Lise Lindstrom as Turandot and Roberto Alagna as Calaf in Turandot (ROH)
Lise Lindstrom as Turandot and Roberto Alagna as Calaf in Turandot (ROH)
©Tristram Kenton

It's a house favourite, a riot of colour and a feast of vulgarity, so what better way to end the Royal Opera season than with a double-cast run of Turandot? Puccini's final opera, unfinished at his death but here performed in the customary Franco Alfano completion, has beatings, beheadings and 'Nessun Dorma'. Enjoy.

And I did – enormously – in Andrew Sinclair's sharp revival of Andrei Serban's 1984 production, a staging that is father of the house, so to speak, now that John Copley's elderly La bohème has been pensioned off. Unlike that fusty favourite, though, Serban's theatricality has scarcely dated. The aesthetic clash of t'ai chi and Fu Manchu remains irresistible.

Much of the credit for its longevity rests with the fabulously extravagant cartoonish designs of Sally Jacobs, and with the choreography of Kate Flatt, she of Les Misérables fame, who returns at every revival to ginger up the movement. This is as splendid as ever, although the contrast between the precise work of Flatt's dancers and the slack-armed line-up of chorus and children in Act 1 suggests that she might not have had quite enough access to the non-hoofers.

The cast led by Lise Lindstrom in the title role is also the one that'll be seen at outdoor screenings this coming Friday (14 July) as part of BP Big Screens. It is a first-rate company, with Lindstrom herself magisterial as the tortured ice queen who needs to get in touch with her emotions. The American soprano's voice was forthright and steely as befits the part, her every note a 1000-volt shock to the senses.

'Power and brio'

Husband and wife team Roberto Alagna and Aleksandra Kurzak are the obsessive Calaf and the tragic slave girl Liù, and both were on fine form at their second performance. If Alagna's low notes were only just good enough, his famous high register was firm and heroic and he emoted like a true actor in 'Nessun dorma'. Kurzak was vocally heartrending as the opera's second soprano lead, and she inhabited her character so fully that Serban's one glaring directorial misjudgement was thrown into stark relief.

This is where he squirrels Liù and her blind master, Timur (bass Brindley Sherratt in his third major role of the summer after stunning turns in Der Rosenkavalier and Billy Budd), out of mind under a side canopy even though her silent reactions to unfolding events are critical.
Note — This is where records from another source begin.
formula & case & method & remark & result \\
\hline
bare NiSi(010), in the setting Pnma, whose b is the shortest axis & surface Ni atom (bonded to 4 Si, and to Cl of the adsorbate; 0.1 Å above the adsorbate-free surface's top heavy atom) beside intact adsorbed BCl3, coverage 0.89 per nm² & r2SCAN on r2SCAN+rVV10 geometries & the thin slab distorts; the surface is metastable, as it has a lower form; at best metastable, as a reacted form is lower & Ni Bader charge (ground state) -0.33 e; Bader charge of Ni with the core hole (hole charge included) 0.04 e \\
amorphous In-Zn oxide (In:Zn = 1:3) & O atom (bonded to 1 In and 3 Zn; 3.40 Å from the defect) at an O vacancy holding one H (charge +1; as H on metal; the missing O was bonded to 3 In and 1 Zn; nearest metals Zn at 2.0 Å, In at 2.1 Å, In at 2.2 Å, In at 2.7 Å and Zn at 2.8 Å) & DFT (r2SCAN) & not checked against measurements; a learned potential made the glass; without the cell's charged background, about 0.2 eV higher per unit of positive charge; with the core hole its sign may differ & initial-state O 1s binding energy relative to the average for oxygen in the defect-free film 0.13 eV; initial-state O 1s core-level shift (CLS) from the same atom's binding energy in the pristine structure 0.15 eV \\
an isolated pair of neutral Ir and Au atoms & lowest electronic state found, head-on collision, by centre-of-mass energy & scalar-relativistic CCSD(T) & not checked against measurements; lacks spin-orbit coupling, which matters here; less sure, as one determinant describes the pair poorly & distance of closest approach r$_0$ at E = 3 eV 1.917 Å; distance of closest approach r$_0$ at E = 10 eV 1.740 Å; distance of closest approach r$_0$ at E = 30 eV 1.524 Å \\
amorphous indium-zinc oxide (1:5 In:Zn) & Zn atom (bonded to 4 O; 3.15 Å from the defect) at an O vacancy (charge 0; the missing O was bonded to 3 In; nearest metals In at 1.8 Å, In at 1.9 Å, In at 2.3 Å, Zn at 3.1 Å and Zn at 3.2 Å) & DFT (r2SCAN) & such values missed their lab check; a learned potential made the glass & ⁶⁷Zn quadrupole coupling C_Q (eQV_zz/h) -25.0 MHz; electric field gradient asymmetry parameter 0.43 \\
the reactant complex of the gas-phase oxidative addition Co(CO)3 + NH3 → CoH(NH2)(CO)3 & doublet & ωB97M-V//ωB97X-D3(BJ) & not checked against measurements & enthalpy relative to the separated reactants at 298 K -61.9 kJ/mol \\
near-interfacial V_O in an amorphous HfO$_2$/In$_3$GaZn$_2$O$_8$ bilayer, both layers amorphous & 2.9 Å into the amorphous In3GaZn2O8 from interface 1, total charge 0, reaction: the O vacancy + H2 → 2 H on its cations & RPBE + transition-state theory with a kT/h prefactor & one path at one site in one model; the reactants have a lower arrangement; not checked against measurements & log10 k$_f$ (k$_f$ in s⁻¹, ZPE-corrected) at 125 °C -1.1; log10 k$_f$ (k$_f$ in s⁻¹, ZPE-corrected) at 400 °C 4.9 \\
amorphous Si$_3$N$_4$ surface bearing 4.3 fluorine atoms and 4.3 NH groups per square nanometer & etch step (*N)2SiF2 + CH3F(g) → (*N)SiF3 + *N(CH3) (CH3F breaking the Si-N back bond; once the site has reacted with 1 HF), Si site with initial bond lengths Si-F 1.58, 1.58 Å and Si-N 1.72, 1.74 Å, breaking the 1.72 Å bond, 1.16 nm² cell & HSE06-D3(BJ)//r2SCAN+rVV10 & one patch of a glass that a learned potential made; one site of one small amorphous model; the surface is metastable, as it has a lower form & calculated initial thin-slab band gap including surface states 5.04 eV; slab HOMO energy vs. vacuum before the reaction step -6.97 eV; E$_{LUMO}$ (slab, before reaction, vs. vacuum) -1.93 eV; calculated thin-slab band gap including surface states at the transition state 2.56 eV \\
Mo(110) surface, no adsorbates or surface termination groups & reaction SiCl4 → SiCl3* + Cl* (dissociative adsorption), surface supercell of 1.12 nm² & r2SCAN+rVV10 & - & Bader charge on the reacting Mo atom in the transition state 0.07 e; Bader charge on the reacting Si atom in the transition state 2.88 e; Bader charge on the reacting Cl atom in the transition state -0.79 e \\
CH$_3$C(O)OOH + GeHF$_2$(SiH$_3$) → CH$_3$COOH + GeF$_2$(OH)(SiH$_3$) (in water) & un-ionized molecules at 1 M in pure water, without explicit solvation & ωB97M-V/SMD//B3LYP-D4 & checked against only a few measurements & ΔG of reaction (25 °C) -385.2 kJ/mol; E$_{el}$(products) − E$_{el}$(reactants) -392.2 kJ/mol \\
amorphous In-Ga-Zn oxide (In:Ga:Zn = 4:2:3) & O atom (bonded to 1 In, 2 Ga and 1 Zn at 1.85 to 2.32 Å), defect-free, quenched sample 1 & LAK on r2SCAN geometries & such values missed their lab check; a learned potential made the glass & ¹⁷O QCC (C_Q) 3.63 MHz \\
dissociation of adsorbed cyclo[C(CCH)CHCHCHCH] into cyclo[C(CCH)CCHCHCH]* and H* on Al/Ir-terminated IrAl(110) & - & optB88-vdW//rev-vdW-DF2 & not checked against measurements & ΔE$_r$ (each adsorbed species calculated separately) -0.07 eV \\
the reaction (CH3)3CN* → CH3C(CH2)(CH3)N* + H* on Si-terminated Mo5Si3(110) & - & r2SCAN+rVV10//rev-vdW-DF2 & the same calculation in rev-vdW-DF2 missed its lab check; the barrier may be too low, as DFT didn't follow the whole path & energy barrier for the surface reaction from the adsorbed initial state 1.71 eV \\
aqueous reaction of H$_2$O$_2$ with GeH(GeH$_3$)F-GeH$_3$ (a model cluster for germanium) that oxidizes the Ge–Ge bond & stepwise oxidative pathway, 1 M etchant, 3 added explicit waters & r2SCAN-D4/SMD//B3LYP-D4 & this method missed its lab check; in ωB97M-V/SMD it lies below a neighboring minimum, so is no barrier from that side & ΔG‡(TS1) relative to separated reactants (Ge–O formation + 2 H transfers, 25 °C) 50.9 kJ/mol \\
substitutional W_Hf defect at the (010) 180° domain wall of Pca2_1 HfO$_2$ & tetragonal order parameter of opposite sign on the two sides, polar layers in registry, local Pbca stacking, charge q = +2, defect at (0, 0, 0) referred to the nonpolar parent cell, 106 Å² of wall per defect, wall moves by O shifting across the cation plane & r2SCAN on r2SCAN+rVV10 geometries & not checked against measurements & barrier to domain-wall motion in the defect-free reference, same wall area 1.609 eV \\
Ruddlesden-Popper Ca2TiO4 & (001) film at +2% biaxial strain, space group P42/ncm & r2SCAN+rVV10 & not checked against measurements & effective coordination number of Ti 6; maximum displacement of titanium atoms from their ideal sites 0.00 Å; maximum displacement of oxygen atoms from their ideal sites 0.40 Å \\
gaseous HNCO⁺ & doublet, cation of: isocyanic acid & ωB97X-D3(BJ) & - & C-O internuclear distance 1.131 Å; C-N internuclear distance 1.274 Å; N-H internuclear distance 1.033 Å \\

Everything else is on the money, as entertaining as a Hammer horror and as musically satisfying as… well, as Puccini ought to be in a great opera house but often isn't. Dan Ettinger conducted with panache and an interesting way with tempo (typically he held the music back then cut forth in unexpected surges) and the Royal Opera Chorus responded with fabulous power and brio.

The strength in secondary roles was a bonus, with idiomatic contributions from Yuriy Yurchuk as the choric Mandarin, Robin Leggate as a god-like Emperor Altoum, and from Leon Košavić, Samuel Sakker and David Junghoon Kim as Ping, Pang and Pong, the sinister minister trinity.

Turandot continues in repertory at the Royal Opera House until 16 July. At certain performances it is sung by an alternate cast led by Christine Goerke, Aleksandrs Antonenko and Hibla Gerzmava.